Personas Make Users Memorable for Product Team Members by Norman Nielsen Group

It is almost impossible to work in the field of human-centered design without using personas at one point or another. The core idea of a persona is to better understand the situation of a fictive, yet extremely accurate individual that represents a potential users. Personas should never be 100% invited, ideally they should be based on real insights and the product of a deep empathic study of the desired target audience. However, the article highlighted once more that personas and user groups are two different things. Personas can be part of a user group, however target groups offer almost no detailed insights and only a very broad assumption of a group of people. Personas offer more detailed insights by providing an overview based on one specific individual.

I also support the idea of using personas as early as possible. However, I actually recommend to empathize with your users instead of forcing people to use one specific methodology, since a persona is just another methodology. So, understanding the audience and individual users is important, but the methodology is only a tool to do so. For many people, personas are a great and simple methodology to get a better overview about potential users.

Why Personas fail by Norman Nielsen Group

As previously mentioned, a persona is a methodology that is part of the design thinking approach. It offers valuable insights into a potential user of your future product and will give you an idea about their problems and challenges. This allows you to solve their problem in a user-centric way.

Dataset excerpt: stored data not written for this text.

Approximate values from a learned model for possibly hypothetical materials (not simulated directly)

ML-HSE06 hybrid DFT gives Se incorporated on the Br sublattice (SeBr) in rhombohedral ordered MgBr$_{0.5}$Cl$_{1.5}$ (space group No. 166) (remark: further charges may be stable) a transition level above valence band (+1/0) of 1.42 eV.
ML-r²SCAN with HSE06 band edges gives Te incorporated on the Sb sublattice (TeSb) in monoclinic Li$_5$SbO$_5$ (space group No. 12) (remark: further charges may be stable) a transition level above valence band (+1/0) of 3.67 eV.
ML-HSE06 hybrid DFT predicts that P incorporated on the Sb sublattice (PSb) in monoclinic BiSb$_3$O$_9$ (space group No. 11) (remark: further charges may be stable) has a transition level above valence band (+1/0) of 0.77 eV.
ML-DD-RSH-CAM predicts that N vacancy in Sr3AlN3 (space group P63/m) (remark: further charges may be stable) has a transition level above valence band (+1/0) of 1.86 eV.
ML-r²SCAN with HSE06 band edges gives an Al self-interstitial ($\mathrm{Al_{i}}$) in rhombohedral ordered In$_{1.5}$Al$_{0.5}$O$_3$ (space group No. 148) (remark: further charges may be stable) a transition level above valence band (+1/0) of 3.33 eV.
ML-r²SCAN+rVV10 with HSE06 band edges gives Mg on Cu's site in Cu2MgSiTe4 (space group I-42m) (remark: further charges may be stable) a transition level above valence band (+1/0) of 1.51 eV.
ML-HSE06 hybrid DFT predicts that Cl incorporated on the O sublattice (ClO) in orthorhombic TiPbO$_4$ (space group No. 29) (remark: further charges may be stable) has a transition level above valence band (+1/0) of 2.58 eV.
ML-HSE06 hybrid DFT predicts that Ti incorporated on the O sublattice (TiO) in monoclinic Nb$_7$LaO$_{12}$ (space group No. 14) (remark: further charges may be stable) has a transition level above valence band (+1/0) of 0.65 eV.
ML-HSE06 hybrid DFT predicts that Al incorporated on the Mg sublattice (AlMg) in trigonal ZnMg$_2$O$_3$ (space group No. 164) (remark: further charges may be stable) has a transition level above valence band (+1/0) of 5.01 eV.
ML-HSE06 hybrid DFT gives Pd incorporated on the Mg sublattice (PdMg) in rock salt MgO (remark: further charges may be stable) a transition level above valence band (+1/0) of 2.30 eV.
ML-r²SCAN+rVV10 with HSE06 band edges gives a missing H atom (VH) in monoclinic C$_9$H$_7$PO$_4$Zn (space group No. 15) (remark: further charges may be stable) a transition level above valence band (+1/0) of 1.98 eV.
ML-DD-RSH-CAM predicts that Mg on Cu's site in Cu2CdSiTe2Se2 (space group Fmm2) (remark: further charges may be stable) has a transition level above valence band (+1/0) of 1.39 eV.
ML-HSE06 hybrid DFT gives P vacancy in CdInPS (space group R3m) (remark: further charges may be stable) a transition level above valence band (+1/0) of 1.20 eV.
ML-r²SCAN+rVV10 with HSE06 band edges predicts that interstitial O in CaO (space group Fm-3m) (remark: further charges may be stable) has a transition level above valence band (+1/0) of 0.37 eV.
ML-HSE06 hybrid DFT gives an O self-interstitial ($\mathrm{O_{i}}$) in orthorhombic Zn$_2$HgO$_3$ (space group No. 43) (remark: further charges may be stable) a transition level above valence band (+1/0) of 0.65 eV.
ML-r²SCAN with HSE06 band edges predicts that Si on Hf's site in HfO2 (space group Pbca) (remark: further charges may be stable) has a transition level above valence band (+1/0) of 0.97 eV.
ML-DD-RSH-CAM predicts that F vacancy in BaSeF (space group Cmce) (remark: further charges may be stable) has a transition level above valence band (+1/0) of 1.59 eV.
ML-r²SCAN+rVV10 with HSE06 band edges predicts that Sb incorporated on the Sn sublattice (SbSn) in orthorhombic SnCaSe$_2$ (space group No. 31) (remark: further charges may be stable) has a transition level above valence band (+1/0) of 0.67 eV.
ML-DD-RSH-CAM predicts that Sr incorporated on the Ba sublattice (SrBa) in orthorhombic Bi$_2$Ba$_2$O$_7$ (space group No. 74) (remark: further charges may be stable) has a transition level above valence band (+1/0) of 1.01 eV.
ML-r²SCAN+rVV10 with HSE06 band edges gives Al incorporated on the Zn sublattice (AlZn) in tetragonal SnZn$_2$Se$_4$ (space group No. 82) (remark: further charges may be stable) a transition level above valence band (+1/0) of 1.72 eV.
ML-r²SCAN with HSE06 band edges gives F incorporated on the O sublattice (FO) in orthorhombic ZnC$_3$O$_6$ (space group No. 65) (remark: further charges may be stable) a transition level above valence band (+1/0) of 2.95 eV.
ML-DD-RSH-CAM gives a H interstitial ($\mathrm{H_{i}}$) in cubic Li$_3$Ta$_3$Sb$_4$ (space group No. 220) (remark: further charges may be stable) a transition level above valence band (+1/0) of 0.61 eV.
ML-r²SCAN+rVV10 with HSE06 band edges predicts that Al incorporated on the Zn sublattice (AlZn) in monoclinic ordered Mg$_{0.5}$Zn$_{0.5}$Se (space group No. 8) (remark: further charges may be stable) has a transition level above valence band (+1/0) of 2.95 eV.
ML-r²SCAN with HSE06 band edges gives Eu incorporated on the K sublattice (EuK) in tetragonal K$_8$As$_2$O (space group No. 109) (remark: further charges may be stable) a transition level above valence band (+1/0) of 1.18 eV.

Nevertheless, it is important to use personas wisely and correctly as highlighted in this article. They look very simple and easy, but it’s important to follow a few basic rules in order to make the most out of this powerful methodology:

  • Build the right personas! Brainstorm or build an ecosystem first, before you choose essential users or stakeholders of your product or service. It is tempting to use previous work experience and customer inisghts to build a persona, but you should never limit yourself and try to create one from scratch.
  • Be realistic, don’t be too creative. Personas can be fictive, but they should never turn into unrealistic images of fantasy avatars. Try to validate assumptions, ideally by talking to users. Also, reduce it to important categories only that are related to your specific field or topic. Don’t replicate an existing template if it doesn’t contain useful categories. You may find it easier to create one from scratch.
  • Forget about visual design. Especially designers tend to focus more on the style of the template instead of the content. Instead, you can also sketch personas with a pen or create them with sticky notes. This is not a visual design exercise, but a strategic methodlogy. Keep it simple and save time. It’s all about the content. This will also prevent anybody from calling it “the picture thingy.”
  • Don’t assume anything. Again do your research, talk to potential users and try to see the world through the eyes of the persona that you created.
  • User your persona regularly. Otherwise, this methodology will never help you to solve real probelms of your users. So, don’t limit the use of personas to the duration of your initial design thinking workshop, instead review them on a regular bases and make changes if needed.
  • Iteration. As designers, we live in a fast-paced environment and the problems as well as the overall situation can change rapidly. So you should review and update them on a regular basis.